Work order → All lines in the entries below that hold "r²SCAN" make up the answer.

============================================================

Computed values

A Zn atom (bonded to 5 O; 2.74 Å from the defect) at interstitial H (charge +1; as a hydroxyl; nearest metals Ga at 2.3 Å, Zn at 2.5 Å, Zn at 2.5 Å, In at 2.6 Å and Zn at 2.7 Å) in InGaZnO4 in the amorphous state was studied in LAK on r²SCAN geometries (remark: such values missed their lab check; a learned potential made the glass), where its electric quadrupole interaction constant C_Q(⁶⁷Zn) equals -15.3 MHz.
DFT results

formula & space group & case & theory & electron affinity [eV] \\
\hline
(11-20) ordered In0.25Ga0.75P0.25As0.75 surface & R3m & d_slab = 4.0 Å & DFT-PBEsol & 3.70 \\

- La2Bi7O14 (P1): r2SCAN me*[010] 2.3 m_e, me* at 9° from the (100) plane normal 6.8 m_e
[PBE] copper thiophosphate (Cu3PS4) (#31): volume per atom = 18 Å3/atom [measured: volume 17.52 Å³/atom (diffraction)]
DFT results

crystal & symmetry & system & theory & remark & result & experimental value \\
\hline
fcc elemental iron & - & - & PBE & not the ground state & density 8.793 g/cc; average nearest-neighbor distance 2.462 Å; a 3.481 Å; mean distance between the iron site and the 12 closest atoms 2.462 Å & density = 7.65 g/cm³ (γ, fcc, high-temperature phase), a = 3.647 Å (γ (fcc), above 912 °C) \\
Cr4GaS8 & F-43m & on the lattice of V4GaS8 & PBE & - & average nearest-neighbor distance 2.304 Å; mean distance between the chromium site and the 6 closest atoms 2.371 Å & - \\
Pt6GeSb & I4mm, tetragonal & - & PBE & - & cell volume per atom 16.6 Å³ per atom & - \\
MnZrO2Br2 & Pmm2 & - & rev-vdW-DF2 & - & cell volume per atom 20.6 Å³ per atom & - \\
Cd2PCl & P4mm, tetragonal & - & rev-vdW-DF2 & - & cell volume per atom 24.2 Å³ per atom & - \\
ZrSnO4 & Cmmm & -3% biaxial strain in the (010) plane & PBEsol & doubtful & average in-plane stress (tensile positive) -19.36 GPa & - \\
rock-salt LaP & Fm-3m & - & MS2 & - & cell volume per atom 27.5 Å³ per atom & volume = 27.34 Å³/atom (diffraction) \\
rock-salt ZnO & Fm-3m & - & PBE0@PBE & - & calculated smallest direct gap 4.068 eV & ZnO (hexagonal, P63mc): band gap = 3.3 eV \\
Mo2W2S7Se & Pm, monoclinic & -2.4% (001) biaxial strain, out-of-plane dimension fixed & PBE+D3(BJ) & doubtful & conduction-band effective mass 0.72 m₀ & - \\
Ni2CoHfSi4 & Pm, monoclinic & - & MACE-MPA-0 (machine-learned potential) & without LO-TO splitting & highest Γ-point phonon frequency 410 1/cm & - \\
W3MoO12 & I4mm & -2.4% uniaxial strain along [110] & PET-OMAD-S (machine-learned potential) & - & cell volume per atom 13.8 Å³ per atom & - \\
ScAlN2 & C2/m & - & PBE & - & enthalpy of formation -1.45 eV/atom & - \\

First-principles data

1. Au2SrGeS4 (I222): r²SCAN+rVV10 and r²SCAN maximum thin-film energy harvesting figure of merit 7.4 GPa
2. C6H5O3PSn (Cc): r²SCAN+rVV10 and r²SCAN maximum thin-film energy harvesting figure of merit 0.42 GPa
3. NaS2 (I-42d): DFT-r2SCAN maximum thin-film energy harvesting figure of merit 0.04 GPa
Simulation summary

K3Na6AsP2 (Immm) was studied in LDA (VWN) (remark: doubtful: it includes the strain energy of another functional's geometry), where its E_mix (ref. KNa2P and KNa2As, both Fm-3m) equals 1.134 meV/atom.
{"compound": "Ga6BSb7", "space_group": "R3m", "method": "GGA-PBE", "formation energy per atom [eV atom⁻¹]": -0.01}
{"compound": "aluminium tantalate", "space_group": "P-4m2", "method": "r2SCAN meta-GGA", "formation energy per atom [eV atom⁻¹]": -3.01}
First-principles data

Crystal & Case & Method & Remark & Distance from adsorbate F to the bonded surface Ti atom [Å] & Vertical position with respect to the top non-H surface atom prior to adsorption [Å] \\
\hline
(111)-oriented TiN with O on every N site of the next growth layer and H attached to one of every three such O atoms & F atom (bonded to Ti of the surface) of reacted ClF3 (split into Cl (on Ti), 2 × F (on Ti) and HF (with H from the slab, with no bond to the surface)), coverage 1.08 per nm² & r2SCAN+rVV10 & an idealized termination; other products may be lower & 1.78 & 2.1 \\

============================================================

Solution →
A Zn atom (bonded to 5 O; 2.74 Å from the defect) at interstitial H (charge +1; as a hydroxyl; nearest metals Ga at 2.3 Å, Zn at 2.5 Å, Zn at 2.5 Å, In at 2.6 Å and Zn at 2.7 Å) in InGaZnO4 in the amorphous state was studied in LAK on r²SCAN geometries (remark: such values missed their lab check; a learned potential made the glass), where its electric quadrupole interaction constant C_Q(⁶⁷Zn) equals -15.3 MHz.
1. Au2SrGeS4 (I222): r²SCAN+rVV10 and r²SCAN maximum thin-film energy harvesting figure of merit 7.4 GPa
2. C6H5O3PSn (Cc): r²SCAN+rVV10 and r²SCAN maximum thin-film energy harvesting figure of merit 0.42 GPa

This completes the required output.